RE: [CR]Campagnolo NR chainring info required - corrosion

(Example: Component Manufacturers:Campagnolo)

From: Donald Gillies <gillies@cs.ubc.ca>
Date: Fri, 26 May 2006 16:07:54 -0700 (PDT)
To: classicrendezvous@bikelist.org
Subject: RE: [CR]Campagnolo NR chainring info required - corrosion

A "Patent" chainring is pre-1976, I believe.

I have a 1974 Raleigh International (1973 date-matched grouppo) which spent most of its life in a garage in Santa Cruz. The bike was hardly used - with original tape and one original tire (RALEIGH NYLON EXTRA.)

Every square inch of this bike was covered with rust. There were 1x1mm rust pimples on each square inch of the framset - coming through the unscratched paint. Both chainwheels had extensive damage from the saltwater air. The damage was :

- tiny 1x1mm bubble that rise off the face of the chainwheel. The bigger ones would "travel" kind of like spider veins on a leg.
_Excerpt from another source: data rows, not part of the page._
When the elementary step Al(CH₂CHCH₂)(C₂H₅)₂* → Al(CH₂CHCH₂)(C₂H₅)* + C₂H₅* on RhAl(110) with mixed Al/Rh termination is calculated with harmonic transition-state theory on rev-vdW-DF2 (remark: this method missed its lab check on barriers; a bond is so stretched that an adsorbate may be little more than its pieces), the common logarithm of the rate constant of the back reaction in s⁻¹ per site, at 300 °C and unit coverages is 9.0.

When the reaction CHCHCHCHCHC* → CHCHCCHCHC* + H* on Si-terminated C49-TiSi2(021) (axes a < c < b) is calculated with harmonic transition-state theory on optB88-vdW//rev-vdW-DF2 (remark: the same calculation in rev-vdW-DF2 missed its lab check on barriers; the surface itself rearranges; the barrier may be far too high, as the path may not begin at the reactant's lowest pose), the common logarithm of the rate constant of the back reaction in s⁻¹ per site, at 300 °C and unit coverages is 2.5.

When splitting of chemisorbed SiHBr into adsorbed SiBr and a hydrogen adatom on Si-terminated MoSi₂(112) with the tetragonal structure is calculated with harmonic transition-state theory on rev-vdW-DF2 (remark: this method missed its lab check on barriers; the surface itself rearranges; the barrier may be too low, as DFT didn't follow the whole path), the common logarithm of the rate constant of the back reaction in s⁻¹ per site, at 300 °C and unit coverages is 6.4.

We ran harmonic transition-state theory on RPBE//rev-vdW-DF2 on the reaction Ru(C6H6)(chd)* → Ru(chd)* + C6H6* on Ru(0001) (chd: 1,3-cyclohexadiene) (remark: the path may rise further; only an estimate, as no saddle converged) and found that its common logarithm of the rate constant of the back reaction in s⁻¹ per site, at 300 °C and unit coverages is -15.6 and its log10 of the reactive sticking coefficient at 300 °C is -17.4.

We ran harmonic transition-state theory on RPBE//rev-vdW-DF2 on the reaction CpH* → (Cp)* + H* on Rh(111) precovered with 7.9 CO per nm² (lateral cell area: 1.01 nm²) and found that its common logarithm of the rate constant of the back reaction in s⁻¹ per site, at 300 °C and unit coverages is 6.8.

When the splitting of surface-bound SiI₃OC(CH₃)(CHC(CH₃)(O)) into surface-bound SiI₂OC(CH₃)(CHC(CH₃)(O)) and one I adatom on the CsCl-type RuSi(110) slab terminated by Ru and Si is calculated with harmonic transition-state theory on RPBE//rev-vdW-DF2 (remark: it probably has a faster way to split), the common logarithm of the rate constant of the back reaction in s⁻¹ per site, at 300 °C and unit coverages is -7.4 and the log10 of the reactive sticking coefficient at 300 °C is -17.5.

When the reaction W((CH3)3CN)(N(CH3)2)* → W((CH3)3CN)* + N(CH3)2* on W(110) is calculated with harmonic transition-state theory on RPBE//rev-vdW-DF2 (remark: a bond is so stretched that an adsorbate may be little more than its pieces; a ligand is bound by another atom than usual), the common logarithm of the rate constant of the back reaction in s⁻¹ per site, at 300 °C and unit coverages is 6.6.

We ran harmonic transition-state theory on RPBE//rev-vdW-DF2 on Mo(NH₂)Br* → Mo(NH)Br* + H* on the Mo/N-terminated β-Mo₂N(001) surface and found that its common logarithm of the rate constant of the back reaction in s⁻¹ per site, at 300 °C and unit coverages is 1.7.

We ran harmonic transition-state theory on RPBE//rev-vdW-DF2 on the reaction MoCp2Cl2* + Al(CH3)3* → MoCp2Cl* + Al(CH3)3Cl* on Mo(110) (remark: a pose with a barely broken bond is lower; the barrier may be far too high, as the path may not begin at the reactant's lowest pose; DFT didn't follow the whole path) and found that its common logarithm of the rate constant of the back reaction in s⁻¹ per site, at 300 °C and unit coverages is -13.1.

When the surface reaction RhF₂* → RhF* + F* on the Si-terminated MnP-type RhSi(011) surface (axes b < a < c) is calculated with harmonic transition-state theory on optB88-vdW//rev-vdW-DF2 (remark: the same calculation in rev-vdW-DF2 missed its lab check on barriers; a bond is so stretched that an adsorbate may be little more than its pieces; the barrier may be too low, as DFT didn't follow the whole path; no saddle, as the path falls straight to the products; a reactant or product has no intact minimum), the common logarithm of the rate constant of the back reaction in s⁻¹ per site, at 300 °C and unit coverages is -0.7.

We ran harmonic transition-state theory on optB88-vdW//rev-vdW-DF2 on Ru(PF₃)₄* → Ru(PF₃)₃* + PF₃* on Al-terminated RuAl(100) (remark: the same calculation in rev-vdW-DF2 missed its lab check on barriers; an adsorbate has partly split) and found that its common logarithm of the rate constant of the back reaction in s⁻¹ per site, at 300 °C and unit coverages is -14.1.

When the reaction CO* → C* + O* on Si-terminated CoSi2(111) precovered with 16.1 Si per nm² (lateral cell area: 1.12 nm²) is calculated with harmonic transition-state theory on r²SCAN+rVV10//rev-vdW-DF2 (remark: the same calculation in rev-vdW-DF2 missed its lab check on clean surfaces' barriers; the surface itself rearranges), the common logarithm of the rate constant of the back reaction in s⁻¹ per site, at 300 °C and unit coverages is -1.4.

We ran harmonic transition-state theory on optB88-vdW//rev-vdW-DF2 on the surface reaction H₂O(ads) + F(ads) → HF(ads) + OH(ads) on Cu(111) (remark: the same calculation in rev-vdW-DF2 missed its lab check on barriers) and found that its common logarithm of the rate constant of the back reaction in s⁻¹ per site, at 300 °C and unit coverages is 12.5.

When the bond scission of adsorbed AlHCl that gives AlH* and Cl* on iridium (111) is calculated with harmonic transition-state theory on RPBE//rev-vdW-DF2 (remark: the barrier may be far too high, as the path may not begin at the reactant's lowest pose), the common logarithm of the rate constant of the back reaction in s⁻¹ per site, at 300 °C and unit coverages is 11.3.

When the reaction SiH2N(C(CH3)(NCH3))(CH3)* → SiHN(C(CH3)(NCH3))(CH3)* + H* on Ni/Si-terminated NiSi(111) is calculated with harmonic transition-state theory on rev-vdW-DF2 (remark: this method missed its lab check on barriers; the surface itself rearranges; the barrier may be too low, as DFT didn't follow the whole path), the common logarithm of the rate constant of the back reaction in s⁻¹ per site, at 300 °C and unit coverages is 5.2.

When the reaction Al(CH3CH(CH2)CH3)3* + CuCl* → Al(CH3CH(CH2)CH3)3Cl* + Cu* on Al-terminated θ-CuAl2(001) is calculated with harmonic transition-state theory on RPBE//rev-vdW-DF2 (remark: the surface itself rearranges; only an estimate, as no saddle converged; further bonds break past the saddle), the common logarithm of the rate constant of the back reaction in s⁻¹ per site, at 300 °C and unit coverages is -1.8.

- on the inside edge of the chainwheel, the rifling in the anodization layer allowed the saltwater corrosion literally to begin to splitting the chainwheel apart, by lifting up the aluminum (up to 5 mm in from the inside of the chainwheel ) in a line going straight towards the outside of the chainwheel.

Other aluminum parts (derailleur, weinmann brakes, etc.) were not affected. The unpolished parts (seatpost, hubs, pedal barrels) were not too badly pitted.

My theory is that there was probably something about campy's nickel / anodization finish that causes the chainwheel to be susceptable to saltwater air.